## Your assignment
Look for the string "ESPRESSO" in the listing. Copy each line that has it.

### Exercise materials ###

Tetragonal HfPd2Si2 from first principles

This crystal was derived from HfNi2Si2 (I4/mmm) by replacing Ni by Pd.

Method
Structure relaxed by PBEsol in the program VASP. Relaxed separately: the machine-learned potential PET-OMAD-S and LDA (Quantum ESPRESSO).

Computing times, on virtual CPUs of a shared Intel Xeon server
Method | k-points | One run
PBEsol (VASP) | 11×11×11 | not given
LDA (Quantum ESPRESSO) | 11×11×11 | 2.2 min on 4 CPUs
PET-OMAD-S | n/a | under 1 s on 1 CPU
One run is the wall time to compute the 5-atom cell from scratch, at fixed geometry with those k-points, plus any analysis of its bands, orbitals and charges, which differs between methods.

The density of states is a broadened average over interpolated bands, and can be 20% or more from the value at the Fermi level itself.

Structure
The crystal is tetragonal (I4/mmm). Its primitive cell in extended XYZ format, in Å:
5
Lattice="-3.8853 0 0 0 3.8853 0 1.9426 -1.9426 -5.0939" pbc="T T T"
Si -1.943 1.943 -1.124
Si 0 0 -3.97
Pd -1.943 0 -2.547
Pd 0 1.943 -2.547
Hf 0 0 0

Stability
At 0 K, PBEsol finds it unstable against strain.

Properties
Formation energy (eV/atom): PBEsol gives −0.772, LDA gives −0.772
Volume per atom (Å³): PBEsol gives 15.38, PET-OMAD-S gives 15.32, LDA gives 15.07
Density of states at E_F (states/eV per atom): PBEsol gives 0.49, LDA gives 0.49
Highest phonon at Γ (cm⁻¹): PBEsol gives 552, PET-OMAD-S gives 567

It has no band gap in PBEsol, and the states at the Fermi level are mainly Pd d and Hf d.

###
### Exercise materials ###

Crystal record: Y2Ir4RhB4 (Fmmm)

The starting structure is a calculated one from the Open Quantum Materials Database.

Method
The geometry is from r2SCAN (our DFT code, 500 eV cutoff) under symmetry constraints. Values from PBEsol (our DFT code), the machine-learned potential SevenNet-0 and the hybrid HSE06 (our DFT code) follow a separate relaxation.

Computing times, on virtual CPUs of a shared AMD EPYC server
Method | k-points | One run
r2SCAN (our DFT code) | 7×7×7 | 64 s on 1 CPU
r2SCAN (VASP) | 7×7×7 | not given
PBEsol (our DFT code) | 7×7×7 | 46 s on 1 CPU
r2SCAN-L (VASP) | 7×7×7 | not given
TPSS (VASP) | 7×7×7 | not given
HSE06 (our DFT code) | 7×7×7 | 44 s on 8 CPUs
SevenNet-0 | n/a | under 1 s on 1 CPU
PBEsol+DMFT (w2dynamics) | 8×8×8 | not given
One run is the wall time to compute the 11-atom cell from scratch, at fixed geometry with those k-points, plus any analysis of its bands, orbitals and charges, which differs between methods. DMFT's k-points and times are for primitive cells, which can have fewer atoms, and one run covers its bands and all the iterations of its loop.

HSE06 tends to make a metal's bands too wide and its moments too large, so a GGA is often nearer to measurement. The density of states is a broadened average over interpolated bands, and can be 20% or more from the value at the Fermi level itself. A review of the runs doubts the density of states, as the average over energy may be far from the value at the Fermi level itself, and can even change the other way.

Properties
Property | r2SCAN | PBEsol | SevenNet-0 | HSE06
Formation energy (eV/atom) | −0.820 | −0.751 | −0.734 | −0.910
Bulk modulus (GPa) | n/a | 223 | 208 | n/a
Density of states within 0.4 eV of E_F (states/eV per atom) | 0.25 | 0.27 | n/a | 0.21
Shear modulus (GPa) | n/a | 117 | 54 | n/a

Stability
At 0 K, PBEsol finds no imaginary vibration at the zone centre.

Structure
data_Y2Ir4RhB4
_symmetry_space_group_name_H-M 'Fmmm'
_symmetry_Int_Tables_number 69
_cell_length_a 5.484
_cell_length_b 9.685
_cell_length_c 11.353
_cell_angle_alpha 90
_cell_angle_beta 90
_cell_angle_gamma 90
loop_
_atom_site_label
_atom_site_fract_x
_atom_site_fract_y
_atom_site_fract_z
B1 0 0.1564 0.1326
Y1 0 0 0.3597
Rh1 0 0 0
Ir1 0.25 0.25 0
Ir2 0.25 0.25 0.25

###

## Exercise result
Structure relaxed by PBEsol in the program VASP. Relaxed separately: the machine-learned potential PET-OMAD-S and LDA (Quantum ESPRESSO).
LDA (Quantum ESPRESSO) | 11×11×11 | 2.2 min on 4 CPUs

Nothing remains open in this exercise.